Another characteristic of tourism projects is the fact that they are inherently subject to a higher level of uncertainty than normal operational activities, as it covers activities for the creating and/or modifying of products outside of the established operational processes and procedures. The PM must therefore be prepared to manage a higher number of risks when managing projects. PM4ESD recognizes two type of risks related to tourism projects: external and management risks.
It is not uncommon to read in the press of projects that have not produced the desired benefit albeit having delivered all the required products, within budget and within the allocated timescale and quality criteria. For example a new Expo pavilion meant to attract thousands of tourists is finished in time and within scope and budget but the actual tourist turnover is below expectations. This is sometimes due to the fact that there is no clear understanding of what the project is meant to deliver in terms of improvements derived from the change. The PM needs to have a clear understanding of the reasons why the project is being created and the project’s purpose. This in turn needs to be evaluated against the investment to be made to make sure that what the project produces is capable of achieving the desired improvement which is calculated in terms of Benefits. In PM4SD benefits are split in the following categories: social, economical, cultural, technical, and environmental.

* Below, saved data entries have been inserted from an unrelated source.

DFT results

zinc-blende CdSe (space group F-43m)
functional: LDA
volume: 27.0 Å³/atom
measured: CdSe (P63mc): volume 28.05 Å³/atom (diffraction)

silica (space group Fd-3m)
functional: GGA-PBE
theoretical band gap: 5.37 eV
measured: SiO2 (P3221): optical gap 9.65 eV (low-loss EELS onset)

SiGe5N8 (space group I-4)
functional: GGA-PBEsol
volume: 11.1 Å³/atom

SnMgAs2 (space group Ima2)
functional: GGA-PBEsol
density of states within about 0.2 eV of the Fermi level: 0.432 states/eV per atom

SnGeO4 (space group Cmmm), +2% (001) biaxial strain
functional: rigid-ion Morse (force field)
remark: without LO-TO splitting
top optical phonon: 872 cm-1

H2PbCr2As2O10 (space group C2/m)
functional: LDA
remark: doubtful: it includes the strain energy of another functional's geometry
energy of formation: -1.60 eV/atom

Hf2ScLaO7 (space group Immm), ordered, space group C2, 67% unlike pairs
functional: r²SCAN
remark: doubtful: the cells may differ in a second way, such as a distortion that only some of them made, so their differences needn't come from the stated change
hole mass (harmonic mean over directions): 1.329 m_e

GeSiO4 (space group Cmmm)
functional: GGA-PBE
lattice constant a: 6.126 Å
lattice constant b: 6.202 Å
lattice constant c: 2.801 Å
density: 5.141 g/cm³
mean distance to the nearest neighbour: 1.823 Å
shortest distance from O to its first shell of neighbours: 1.809 Å

GaScSi2O7 (space group C2), at 10 gigapascals
functional: GGA-PBE
theoretical smallest direct gap: 4.547 eV

GeInSbSe4 (space group I-4m2)
functional: GGA-PBE
density of states within about 0.2 eV of the Fermi level: 0.250 states/eV per atom

PtSnS4, 2D sheet
functional: HSE06@PBE
ionization energy: 6.68 eV

aluminum tantalate (space group I4_1md), +3% biaxial strain parallel to (001), zero out-of-plane strain
functional: HSE06@PBE
theoretical band gap: 4.65 eV

Bi3SbS6, 2D sheet
functional: PBE+D3(BJ)
remark: doubtful
ionization energy: 6.12 eV

Zr3SiO8 (space group P-43m), +2.4% uniaxial strain parallel to [110]
functional: GGA-PBEsol
remark: doubtful
hole mass (harmonic mean over directions): 2.692 m_e

Pt4Pd (space group R-3m), +1.6% biaxial strain in the (0001) plane, other dimensions held
functional: GGA-PBE
theoretical band gap: 0.00 eV

rutile vanadium dioxide (space group P4_2/mnm), -3.6% uniaxial strain parallel to [001]
functional: LDA
theoretical band gap: 0.00 eV
measured: unstrained VO2 (monoclinic M1, P21/c): optical gap 0.6 eV

GeSi3O8 (space group C2/m), +2% [001] uniaxial strain, lateral dimensions fixed
functional: r²SCAN
hole mass (harmonic mean over directions): 1.291 m_e

MoHfN2 (space group P-6)
functional: PET-OMat-S (machine-learned potential)
elastic constant C44: 146.5 GPa
Poisson's ratio (Hill average): 0.289
longitudinal speed of sound in a polycrystal: 6.476 km/s
transverse speed of sound in a polycrystal: 3.527 km/s
elastic Debye temperature: 517.0 K

Tl3F2Br (space group P-6m2)
functional: GGA-PBE
hole mass (harmonic mean over directions): 0.407 m_e

AlInCu2O4 (space group C2/m), +1% uniaxial strain parallel to [100]
functional: GGA-PBE
energy relative to the unstrained cell: 1.044 meV/atom
uniaxial stress, positive in tension: 2.771 GPa

GaZn2Mn3 (space group P4/mmm)
functional: PET-OMat-S (machine-learned potential)
remark: without LO-TO splitting
top optical phonon: 243 cm-1

Al2KRbCl8 (space group Cmmm)
functional: rVV10
mean electron mass: 0.46 m_e

AlZr (space group P4/mmm)
functional: r²SCAN
volume: 19.2 Å³/atom

ZrHfS4 (space group P-3m1)
functional: SevenNet-l3i5+D3(BJ) (machine-learned potential)
lowest optical phonon at the zone centre (negative if imaginary): 32.04 cm⁻¹

Hf2SSe2Te (space group P3m1), at 0.5 GPa
functional: PBE+D3(BJ)
density of states within about 0.2 eV of the Fermi level: 0.200 states/eV per atom

lead metasilicate (space group Pm-3m)
functional: HSE
theoretical smallest direct gap: 4.290 eV

NaCr4AgO8 (space group Pmmn)
functional: PBE+U
energy of formation: -1.94 eV/atom

CdAu2Y (space group Fm-3m), in the unit cell of YAu2In
functional: MACE-MPA-0 (machine-learned potential)
lowest optical phonon at the zone centre (negative if imaginary): 57.54 cm⁻¹

W2Mo2S7Se (space group P3m1), -1.5% biaxial strain in the (0001) plane, other dimensions held
functional: PBE+D3(BJ)
mean distance to the nearest neighbour: 2.404 Å
shortest distance from S to its first shell of neighbours: 2.384 Å
longest distance from S to its first shell of neighbours: 2.400 Å

Co2Ta (space group Fd-3m), +1% biaxial strain parallel to (111), zero out-of-plane strain
functional: GGA-PBEsol
net moment: 0.23 μB/atom

Ga2Se2Te (space group R-3m)
functional: LDA
elastic constant C33: 43.24 GPa
elastic constant C44: 13.05 GPa

rocksalt titanium nitride, +2% uniaxial strain parallel to [001]
functional: SevenNet-l3i5 (machine-learned potential)
volume: 9.7 Å³/atom
measured: unstrained TiN (Fm-3m): volume 9.49 Å³/atom (diffraction)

In PM4SD the sustainable variable is a fundamental success factor.
A Sustainable project aims to reduce the negative impact of tourism activity and to increase the range of positive impacts. “Sustainability principles refer to the environmental, economic and socio-cultural aspects of tourism development, and a suitable balance must be established between these three dimensions to guarantee its long-term sustainability”.
Sustainable projects should:
- Make optimal use of environmental resources that constitute a key element in tourism development, maintaining essential ecological processes and helping to conserve natural resources and biodiversity
- Respect the socio-cultural authenticity of host communities, conserve their built and living cultural heritage and traditional values, and contribute to inter-cultural understanding and tolerance
- Ensure viable, long-term economic operations, providing socio-economic benefits to all stakeholders that are fairly distributed, including stable employment and income-earning opportunities and social services to host communities, and contributing to poverty alleviation
- Maintain a high level of tourist satisfaction
- Raising their awareness about sustainability issues and promoting sustainable tourism practices amongst them.
In this context, PM4SD applies the use of sustainable criteria, as a practical and scientific tool to planning and monitoring activities.
In the rest of the manual we will constantly refer back to these 6+1 variable objectives although they will be referred to as Tolerances as it is by setting the maximum/minimum permissible deviation from these objectives that the Project Management Team is able to monitor and report on the progress of a project.